OP, I think you have had lots of great advice on this thread.

This that you wrote earlier is very honest of you but very worrying too "I always thought that if I had a daughter, she's be there for me and I've always wanted a girl for that mother-daughter relationship"

For one, if you had another baby, it might be a boy of course you know that but far far more important is why on earth you would push this fantasy onto a girl, you know you could end up as the sort of narc mother discussed on the Stately Homes thread?

I hope you get a chance to examine these fantasies in counselling.

It sounds like you really need to expand your horizons and try to become at peace with who you are and what you bring to the world without seeing yourself reflected only in relationships with others? Get out there and find some people you can laugh and joke with if your DH cannot be that man.

nambysm · 13/06/2012 22:39

I'm sorry to say this and I feel you've had quite a tough time on here, but I often find that people will post about relationship advice on here, clearly wanting opinions from strangers - yet when the strangers say things that they don't like suddenly they're unable to comment as they are merely strangers from cyberspace and not worth listening to.
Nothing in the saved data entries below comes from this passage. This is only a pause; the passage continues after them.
{"formula": "ordered CdS0.5Se0.5", "sg": "P3m1", "case": "P3m1 ordering, 12% unlike pairs", "xc": "vdW-DF-C09", "remark": "doubtful: it includes the strain energy of another functional's geometry", "enthalpy of formation [eV/atom]": -0.62}
{"formula": "NbMoSe2Te2", "sg": "P3m1", "xc": "vdW-DF-cx", "remark": "doubtful: it includes the strain energy of another functional's geometry", "enthalpy of formation [eV/atom]": -0.52}
{"formula": "CaZrAs2", "sg": "R-3m", "xc": "DFT (LDA)", "enthalpy of formation [eV/atom]": -1.26}
{"formula": "SnZrN2", "sg": "Ima2", "xc": "DFT-PBE", "remark": "doubtful: it includes the strain energy of another functional's geometry", "enthalpy of formation [eV/atom]": -0.66}
{"formula": "CdZnS2", "sg": "P3m1", "xc": "PET-OMat-S (machine-learned potential)", "enthalpy of formation [eV/atom]": -0.70}
{"formula": "TaMo3As4", "sg": "P-6m2", "xc": "DFT-PBEsol", "enthalpy of formation [eV/atom]": -0.36}
{"formula": "antiperovskite Co3InN", "xc": "DFT-PBEsol", "enthalpy of formation [eV/atom]": -0.16}
{"formula": "WSe3 (tungsten triselenide)", "sg": "P-421m", "xc": "revPBE", "enthalpy of formation [eV/atom]": -0.02}
{"formula": "MoNi2Al", "sg": "Fm-3m", "xc": "DFT-PBEsol", "enthalpy of formation [eV/atom]": -0.20}
{"formula": "Li2NbOsN6", "sg": "R-3", "xc": "MACE-MPA-0 (machine-learned potential)", "enthalpy of formation [eV/atom]": 0.21}
{"formula": "Pb3P2As4Cl4", "sg": "P3m1", "xc": "PET-OMAD-S (machine-learned potential)", "remark": "doubtful: it includes the strain energy of another functional's geometry", "enthalpy of formation [eV/atom]": -0.10}
{"formula": "PtPd3Si4", "sg": "R3", "xc": "r2SCAN+rVV10", "remark": "doubtful: it includes the strain energy of another functional's geometry", "enthalpy of formation [eV/atom]": -0.33}
{"formula": "ordered AlP0.75Sb0.25", "sg": "Amm2", "xc": "DFT-r2SCAN", "enthalpy of formation [eV/atom]": -0.55}
{"formula": "rutile niobium(IV) oxide", "xc": "DFT-PBE", "enthalpy of formation [eV/atom]": -2.51, "measured": "formation enthalpy -797 kJ/mol (rutile type)"}
{"formula": "NbMoCo6", "sg": "P4/mmm", "xc": "PET-OMat-S (machine-learned potential)", "enthalpy of formation [eV/atom]": -0.09}
{"formula": "Ni3Cu3Sn2", "sg": "Pm", "xc": "DFT-PBEsol", "remark": "doubtful: it includes the strain energy of another functional's geometry", "enthalpy of formation [eV/atom]": -0.12}
{"formula": "ordered Hf0.5Zr0.5O2", "sg": "I41md", "xc": "DFT-PBE", "enthalpy of formation [eV/atom]": -3.41}
{"formula": "FePd", "sg": "Pm-3m", "xc": "PET-OMat-S (machine-learned potential)", "remark": "not the ground state", "enthalpy of formation [eV/atom]": 0.06}
{"formula": "ThCr2Si2-type BaCo2As2", "sg": "I4/mmm", "xc": "DFT-PBEsol", "remark": "doubtful: it includes the strain energy of another functional's geometry", "enthalpy of formation [eV/atom]": -0.63}
{"formula": "LaOs3Pb2", "sg": "P6/mmm", "xc": "PET-OMat-S (machine-learned potential)", "enthalpy of formation [eV/atom]": 0.60}
{"formula": "GaAl6Sb7", "sg": "R3m", "xc": "PBE+D3", "remark": "doubtful: it includes the strain energy of another functional's geometry", "enthalpy of formation [eV/atom]": -0.16}
{"formula": "Ni3As", "sg": "P63/mmc", "xc": "AM05", "remark": "doubtful: it includes the strain energy of another functional's geometry", "enthalpy of formation [eV/atom]": -0.16}
{"formula": "Pt3PdGe4", "sg": "Pm", "xc": "AM05", "remark": "doubtful: it includes the strain energy of another functional's geometry", "enthalpy of formation [eV/atom]": -0.51}
{"formula": "YLuO3", "sg": "I4/mcm", "xc": "DFT-PBEsol", "enthalpy of formation [eV/atom]": -3.41}
{"formula": "Pb2BiTaO6", "sg": "Amm2", "xc": "DFT (LDA)", "remark": "doubtful: it includes the strain energy of another functional's geometry", "enthalpy of formation [eV/atom]": -1.89}
{"formula": "TaMoN2", "sg": "P-6", "xc": "MACE-MPA-0 (machine-learned potential)", "enthalpy of formation [eV/atom]": -0.59}
{"formula": "SiAl", "sg": "Cmmm", "xc": "DFT-PBEsol", "enthalpy of formation [eV/atom]": 0.20}
{"formula": "Nb3CN2", "sg": "Immm", "xc": "revPBE", "remark": "doubtful: it includes the strain energy of another functional's geometry", "enthalpy of formation [eV/atom]": -0.92}
{"formula": "GeSb (germanium antimonide)", "sg": "P4/mmm", "xc": "DFT-r2SCAN", "remark": "doubtful: it includes the strain energy of another functional's geometry", "enthalpy of formation [eV/atom]": 0.31}
{"formula": "LuScFe4O8", "sg": "C2/m", "xc": "DFT-PBEsol", "remark": "not the ground state", "enthalpy of formation [eV/atom]": -1.97}
{"formula": "CsRbW4O12", "sg": "F-43m", "xc": "DFT-PBEsol", "enthalpy of formation [eV/atom]": -2.20}
{"formula": "SnNbGe2", "sg": "P-4m2", "xc": "DFT-PBEsol", "enthalpy of formation [eV/atom]": 0.57}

What response did you want, op?

toptramp · 13/06/2012 23:15

If you want another baby divorce your husband and get a proper sperm donor; from a bank if need be. Better to be a single parent than in a loveless marriage.

nambysm · 14/06/2012 08:11

I also don't think that it's very healthy to think of a daughter as "always there for you" even in my thirties I wouldn't want to be my mums support person tbh. Maybe that's the wrong way to feel but certainly a child/teen girl wouldn't need that kind of pressure. Kids need to be a bit selfish in that regard IMO.
I'm sorry for all you're going through op.
Let us know how you get on wont you x

glastocat · 14/06/2012 09:12

Yes, your descrition of the daughter you think you would have made my hackles rise. I am a daughter, and thank god I was not brought up to be 'always there' for my mother. She brought me up to be a strong and independant woman like her, and to take no shit from a man (she left my abusive father when I was eight). Hence I love her dearly, have always earned my own money, and I have a wonderful loving husband, and I give her all credit for bringing me up that way. I actually shudder at the thought of someone having a child to be always there for them, that is not what you should want for your child!
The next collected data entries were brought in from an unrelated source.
gaseous In(OEt), name: ethoxoindium
functional: binary-encounter-Bethe (BEB) theory on Hartree-Fock orbitals with an ωB97M-V threshold
remark: not checked against measurements
total electron-impact ionization cross section Q_ion(70 eV): 11.1 Å²
total electron-impact ionization cross section Q_ion(100 eV): 11.0 Å²
total electron-impact ionization cross section Q_ion(200 eV): 9.05 Å²
total electron-impact ionization cross section Q_ion(500 eV): 5.53 Å²
total electron-impact ionization cross section Q_ion(1000 eV): 3.42 Å²

SiClF2_ad → SiClF_ad + F_ad on δ-Ni2Si (100) (Ni-terminated, axes b < a < c)
functional: harmonic transition-state theory on RPBE//rev-vdW-DF2
base-10 logarithm of the forward reaction rate constant in s⁻¹ at 200 °C: 0.4
base-10 logarithm of the forward reaction rate constant in s⁻¹ at 300 °C: 2.5
base-10 logarithm of the forward reaction rate constant in s⁻¹ at 400 °C: 4.0
lg(k_rev/s⁻¹) at 300 °C, site-normalised, unit coverages: 9.3

(2×1) phase of Cl-covered Si(001), reaction SiH4(g) + Cl* → H* + SiH3Cl(g) (exchange with a surface group; the two bonds swap partners) at a surface Ge atom next to Si, 2.36 nm² supercell
functional: ωB97M-V//r2SCAN+rVV10
remark: not checked against measurements; includes a rearrangement after desorption; other bonds change too
desorption energy of the gaseous product: 0.05 eV

gaseous CaF2, name: calcium difluoride
functional: ωB97M-V without VV10//ωB97X-D3(BJ)
remark: not checked against measurements
rotationally averaged electronic polarisability in the static limit: 3.30 Å³

oxygen interstitial (O_i) in amorphous In-Zn oxide with In:Zn = 1:1, at a site where it rests at charge 0 as a peroxide ion, with O bonded to Zn at 1.99 Å, Zn at 2.16 Å, In at 2.21 Å, and O bonded to Zn at 2.12 Å, Zn at 2.19 Å, In at 2.30 Å
functional: HSE
remark: a learned potential made the glass; not checked against measurements, and a related check on crystals missed; the RPA puts such levels lower in energy; one site in one model
transition level (-2/0) below Ec: 0.54 eV

5-layer stack of GaSe in AbbA BccB CaaC AbbA BccB stacking, registry given bottom first, anions in caps
functional: LDA
remark: not checked against measurements
interlayer spacing between layers 1 and 2 from the bottom (nearest atomic planes): 3.096 Å
interlayer spacing between layers 2 and 3 from the bottom (nearest atomic planes): 3.095 Å
interlayer spacing between layers 3 and 4 from the bottom (nearest atomic planes): 3.096 Å
interlayer spacing between layers 4 and 5 from the bottom (nearest atomic planes): 3.096 Å

clean (110)-oriented NiAl surface, Si atom (bonded to H and Cl, and to 2 Ni of the surface) of intact adsorbed SiH3Cl, surface coverage 1.08 nm⁻²
functional: PBEsol ΔSCF on r2SCAN+rVV10 geometries
remark: its lab check passed, but had no case like this; partly dissociated, with a bond stretched by over 18%; at best metastable, as a reacted form is lower
Fermi-referenced Si 2p3/2 XPS binding energy calibrated to a single measured peak: 100.77 eV

InGaZnO4 with an amorphous structure, Zn atom (neighbours O at 1.86, 1.88 and 1.98 Å; nearest metal Zn at 2.89 Å; 2.18 Å from the defect) at an O vacancy (charge +1; the missing O was bonded to 2 In, 1 Ga and 1 Zn; nearest metals Zn at 2.2 Å, In at 2.2 Å, In at 2.4 Å, Ga at 2.8 Å and Zn at 3.2 Å)
functional: HSE06 on r2SCAN geometries
remark: not checked against measurements; a learned potential made the glass; it may ionize in a larger cell; the isotropic part lacks core polarization; this form is never the stable one in HSE06
a_iso(⁶⁷Zn): 37.2 MHz
smallest-magnitude principal value of the ⁶⁷Zn hyperfine tensor: 33.1 MHz
intermediate-magnitude principal value of the ⁶⁷Zn hyperfine tensor: 35.5 MHz
⁶⁷Zn hyperfine coupling Azz (largest-magnitude principal value): 43.0 MHz

ZnO (P63mc) at a doping level of 1.2×10²¹ cm⁻³ (2.78% substitution of Zn by Ge), periodic charge-neutral doping, pristine r2SCAN lattice constants, SOC not included
functional: HSE06 on r2SCAN geometries
remark: this method missed its lab check
calculated dopant-induced band-gap change ΔEg between host-derived band edges: -0.363 eV

the reaction cyclo[C(C)CHCHC(CC)CHCH]* → cyclo[C(C)CCHC(CC)CHCH]* + H* on Ru(0001)
functional: rev-vdW-DF2
remark: this method missed its lab check
activation energy from the adsorbed reactant: 0.99 eV

CCCHCCF adsorbed on Al-terminated θ-CuAl2(001)
functional: optB88-vdW//rev-vdW-DF2
remark: the same calculation in rev-vdW-DF2 missed its lab check
formation energy relative to CH4(g), HF(g) and H2(g): 7.47 eV

baddeleyite (ZrO2), F_O-H_i complex, charge +1, spin 1/2, on the O site with 3 Zr at a mean 2.09 Å, about C1 symmetry, nucleus: Zr with 7 O at 2.05 to 2.25 Å, 3.34 Å from the atom with the most spin
functional: DD-PBE0 on HSE06 geometries
remark: hardly checked against measurements for such a metal; this charge is never the stable one; much of the isotropic part may be the PAW potential's error; the isotropic part is numerically unsure by about 3 MHz; the orbital term is left out, and may be large; the isotropic part lacks core polarization
⁹¹Zr Fermi contact term A_iso: -7.62 MHz

non-crystalline In–Ga–Zn oxide with [In]:[Ga]:[Zn] = 2:1:2, O atom (bonded to 2 In, 1 Ga and 1 Zn; 2.92 Å from the defect) at interstitial H (charge -1; as H on metal; nearest metals Zn at 1.8 Å, In at 1.9 Å, Zn at 2.4 Å, In at 3.3 Å and Zn at 3.4 Å)
functional: r²SCAN
remark: not checked against measurements; a learned potential made the glass; usually not the lowest form at this charge; without the cell's charged background, about 0.2 eV higher per unit of positive charge; with the core hole its sign may differ
initial-state oxygen 1s core-electron binding energy minus its mean value in the film without defects: -0.29 eV
change in the atom's initial-state O 1s binding energy on introducing the defect: -0.24 eV

(0001) surface of β-Si3N4 with NH2 and NH coverages of 6.0 and 6.0 nm⁻², C atom (in C8H8O2Ru; bonded to H, 2 C and Ru; C-C 1.43 to 1.51 Å, C-Ru 2.23 Å; one of 2 alike) of the adsorbed product of the step Ru(chd)(CO)3 → Ru(chd)(CO)2* + CO (chd = 1,3-cyclohexadiene), surface coverage 0.67 nm⁻²
functional: r2SCAN ΔSCF on r2SCAN+rVV10 geometries
remark: its lab check passed, but had no case like this; the product may have lower forms
C 1s BE (vs. E_vac of the adsorbate-free surface, one-point calibration to experiment): 287.98 eV

gaseous Ti(tBu)Cl3, name: (tert-butyl)trichlorotitanium
functional: ωB97X-D3(BJ)
central atom–ligand distance d(Ti–C): 2.022 Å
central atom–ligand distance d(Ti–Cl): 2.189 Å
angle between the Ti–C and Ti–Cl bonds: 106 deg
Cl–Ti–Cl interatomic angle: 113 deg

tetragonal (P42/nmc) Hf0.5Zr0.5O2 with Er on 6.25% of the cation sites and compensating vacancies on 1.56% of the O sites, clamped to the polar phase's (001) plane at -2% biaxial strain, in its own lowest orientation, one quasi-random Hf15Zr15Er2O63 cell
functional: r2SCAN+rVV10
remark: this method missed its lab check
tr(ε^S)/3 (static, relative): 36.0
ε⊥ at constant strain (4-fold axis in-plane): 45.0
lowest principal static κ at fixed strain: 20.5
middle principal static relative permittivity at fixed strain: 41.5
highest principal component of the static clamped-strain permittivity: 46.2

Mumsyblouse · 14/06/2012 09:33

It may have been a bad choice of phrase, but surely we can find some sympathy for someone approaching the menopause/ending their reproductive life (I am early forties) and thinking 'eek, I wish I'd had a girl as well as my lovely boy'. I would say that in my own large extended family, the girls ARE there more for their mothers, in terms of closer bonds and also who is looking after whom in old age. In our case, it's not a duty thing, but a measure of being very close. So, just as I sometimes think 'I wish I'd had a boy' and wonder if my husband feels the same, the OP may well be doing the same about having a girl. It's a process of reconciling yourself, and doens't mean you have very fixed ideas about girls/boys, simply that they may have, or may not, have given you a different experience of parenting, and now the OP isn't, in all likelihood going to get that chance. And, she's wondering whether a last ditch attempt is worth it.

As for the marriage, OP it was you who used the phrase 'EA' although I agree it is bandied about a lot on MN. But I think you are right, although some relationships and some people are so clearly nasty and controlling that there's no doubt over what to do, in other relationships it's more complex or even just not that bad.
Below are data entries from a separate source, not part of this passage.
Within r²SCAN on r²SCAN+rVV10 geometries, 2H-MoSe2 (P63/mmc) substitutionally doped with arsenic to 6.7×10²⁰ cm⁻³ (2.08% of the selenium sites) (layered crystal in bulk form, neutral dopant superlattice, r2SCAN+rVV10 cell parameters of the undoped host, SOC excluded) (remark: not checked against measurements; the sampled k-points may miss some valleys) is found to have a Fermi level below the valence band edge of 0.262 eV and a Fermi level below the conduction band edge of 1.206 eV.
2H-MoS2 (P63/mmc) substitutionally doped with tantalum to 3.7×10²⁰ cm⁻³ (2% of the molybdenum sites) (layered crystal in bulk form, neutral dopant superlattice, r2SCAN+rVV10 cell parameters of the undoped host, SOC excluded) was studied in TASK on r²SCAN+rVV10 geometries (remark: not checked against measurements), where its Fermi level below the valence band edge equals 0.231 eV and its Fermi level below the conduction band edge equals 1.425 eV.
2H-MoS2 (P63/mmc) substitutionally doped with arsenic to 7.7×10²⁰ cm⁻³ (2.08% of the sulfur sites) (layered crystal in bulk form, neutral dopant superlattice, r2SCAN+rVV10 cell parameters of the undoped host, SOC excluded) was studied in TASK on r²SCAN+rVV10 geometries (remark: not checked against measurements), where its Fermi level below the valence band edge (undoped host with as many holes in rigid bands) equals 0.400 eV and its density of states at the Fermi level (undoped host with as many holes in rigid bands) equals 3.2e+21 per eV per cm³.
2H-MoTe2 (P63/mmc) substitutionally doped with tantalum to 4.1×10²⁰ cm⁻³ (3.12% of the molybdenum sites) (layered crystal in bulk form, neutral dopant superlattice, r2SCAN+rVV10 cell parameters of the undoped host, SOC excluded) was studied in LAK on r²SCAN+rVV10 geometries (remark: not checked against measurements; the sampled k-points may miss some valleys), where its Fermi level below the valence band edge equals 0.075 eV and its Fermi level below the conduction band edge equals 0.998 eV.
heavily doped SiGe (F-43m) with 3.12% substitution of Si by Ga ([Ga] = 7.3×10²⁰ cm⁻³) (ordered alloy, periodically repeated neutral dopants, lattice constants fixed at the undoped r2SCAN values, no SOC) was studied in r²SCAN (remark: not checked against measurements), where its Fermi level below the valence band edge (undoped host with as many holes in rigid bands) equals 0.296 eV and its density of states at the Fermi level (undoped host with as many holes in rigid bands) equals 4e+21 per eV per cm³.
the F-43m phase of SiGe with Al-for-Ge substitution at 6.25% of the Ge positions (doping level 1.5×10²¹ cm⁻³) (ordered alloy, periodically repeated neutral dopants, lattice constants fixed at the undoped r2SCAN values, no SOC) was studied in HSE06 on r²SCAN geometries (remark: not checked against measurements), where its Fermi level below the valence band edge (undoped host with as many holes in rigid bands) equals 0.446 eV and its density of states at the Fermi level (undoped host with as many holes in rigid bands) equals 5.4e+21 per eV per cm³.
2H-WS2 (P63/mmc) substitutionally doped with tantalum to 7.7×10²⁰ cm⁻³ (4.17% of the tungsten sites) (layered crystal in bulk form, neutral dopant superlattice, r2SCAN+rVV10 cell parameters of the undoped host, SOC excluded) was studied in HSE06 on r²SCAN+rVV10 geometries (remark: not checked against measurements), where its Fermi level below the valence band edge (undoped host with as many holes in rigid bands) equals 0.454 eV and its density of states at the Fermi level (undoped host with as many holes in rigid bands) equals 2.9e+21 per eV per cm³.
the F-43m phase of InAs with Ge-for-As substitution at 6.25% of the As positions (doping level 1.1×10²¹ cm⁻³) (ordered neutral dopants, r2SCAN+rVV10 lattice parameters of the pristine host, spin-orbit coupling neglected) was studied in LAK on r²SCAN geometries (remark: not checked against measurements), where its Fermi level below the valence band edge (undoped host with as many holes in rigid bands) equals 0.273 eV and its density of states at the Fermi level (undoped host with as many holes in rigid bands) equals 6.5e+21 per eV per cm³.
Within r²SCAN, 4H-SiC (P63mc) with B on 0.781% of the Si sites (3.8×10²⁰ cm⁻³) (periodic array of neutral dopants, site beside 4 C (hexagonal), at the undoped r2SCAN lattice, site symmetry 3m, no spin-orbit coupling) (remark: not checked against measurements; another form is close in energy, and other methods may prefer it) is found to have a Fermi level below the valence band edge (undoped host with as many holes in rigid bands) of 0.085 eV and a density of states at the Fermi level (undoped host with as many holes in rigid bands) of 6.7e+21 per eV per cm³.
Within HSE06 on r²SCAN geometries, In-doped Ge (Fd-3m, 3.12 at.% substitutional In, 1.4×10²¹ cm⁻³) (neutral dopants arranged periodically, fixed undoped r2SCAN cell, without spin-orbit interaction, E_c evaluated at L) (remark: not checked against measurements) is found to have a Fermi level below the valence band edge of 0.464 eV and a Fermi level below the conduction band edge of 1.083 eV.
Si3Ge (P-4m2) doped with indium to 2.5×10²⁰ cm⁻³ (0.694% of the silicon sites) (ordered alloy, periodic array of neutral dopants, site beside 2 Si and 2 Ge, at the undoped r2SCAN lattice, site symmetry mm2, no spin-orbit coupling) was studied in LAK on r²SCAN geometries (remark: not checked against measurements; another form is close in energy, and other methods may prefer it), where its Fermi level below the valence band edge (undoped host with as many holes in jellium) equals 0.143 eV.
heavily doped Si (Fd-3m) with Ga substituting for 1.56% of the host atoms (7.7×10²⁰ cm⁻³) (periodically repeated neutral dopants, lattice constants fixed at the undoped r2SCAN values, no SOC) was studied in r²SCAN (remark: not checked against measurements), where its Fermi level below the valence band edge equals 0.246 eV and its Fermi level below the conduction band edge equals 0.955 eV.
Si3Ge (P-4m2) doped with gallium to 3.8×10²⁰ cm⁻³ (1.04% of the silicon sites) (ordered alloy, periodic array of neutral dopants, site beside 2 Si and 2 Ge, at the undoped r2SCAN lattice, site symmetry mm2, no spin-orbit coupling) was studied in r²SCAN (remark: not checked against measurements; another form is close in energy, and other methods may prefer it), where its Fermi level below the valence band edge (undoped host with as many holes in rigid bands) equals 0.187 eV and its density of states at the Fermi level (undoped host with as many holes in rigid bands) equals 3.4e+21 per eV per cm³.
GaAs (F-43m) with Mg on 3.12% of the Ga sites (6.9×10²⁰ cm⁻³) (periodic array of neutral dopants, at the undoped r2SCAN lattice, no spin-orbit coupling) was studied in HSE06 on r²SCAN geometries (remark: not checked against measurements), where its Fermi level below the valence band edge equals 0.220 eV and its Fermi level below the conduction band edge equals 1.519 eV.
Within TASK on r²SCAN geometries, 4H-SiC (P63mc) with Ga on 1.56% of the Si sites (7.6×10²⁰ cm⁻³) (periodic array of neutral dopants, site beside 4 C (hexagonal), at the undoped r2SCAN lattice, site symmetry 3m, no spin-orbit coupling) (remark: not checked against measurements; another form is close in energy, and other methods may prefer it) is found to have a Fermi level below the valence band edge of 0.119 eV and a Fermi level below the conduction band edge of 3.031 eV.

I think if you don't want to give up on the marriage, get counselling (individual/joint) and start behaving as if you want this to work, so valuing and loving your husband. It sounds like you may be in a negative spiral of bad behaviour and everyone is withdrawing and lashing out, and there's only one way to break that and that's for someone (likely you) to change their own behaviour into what you would like to receive. If you have then done everything you can, then you know you have tried.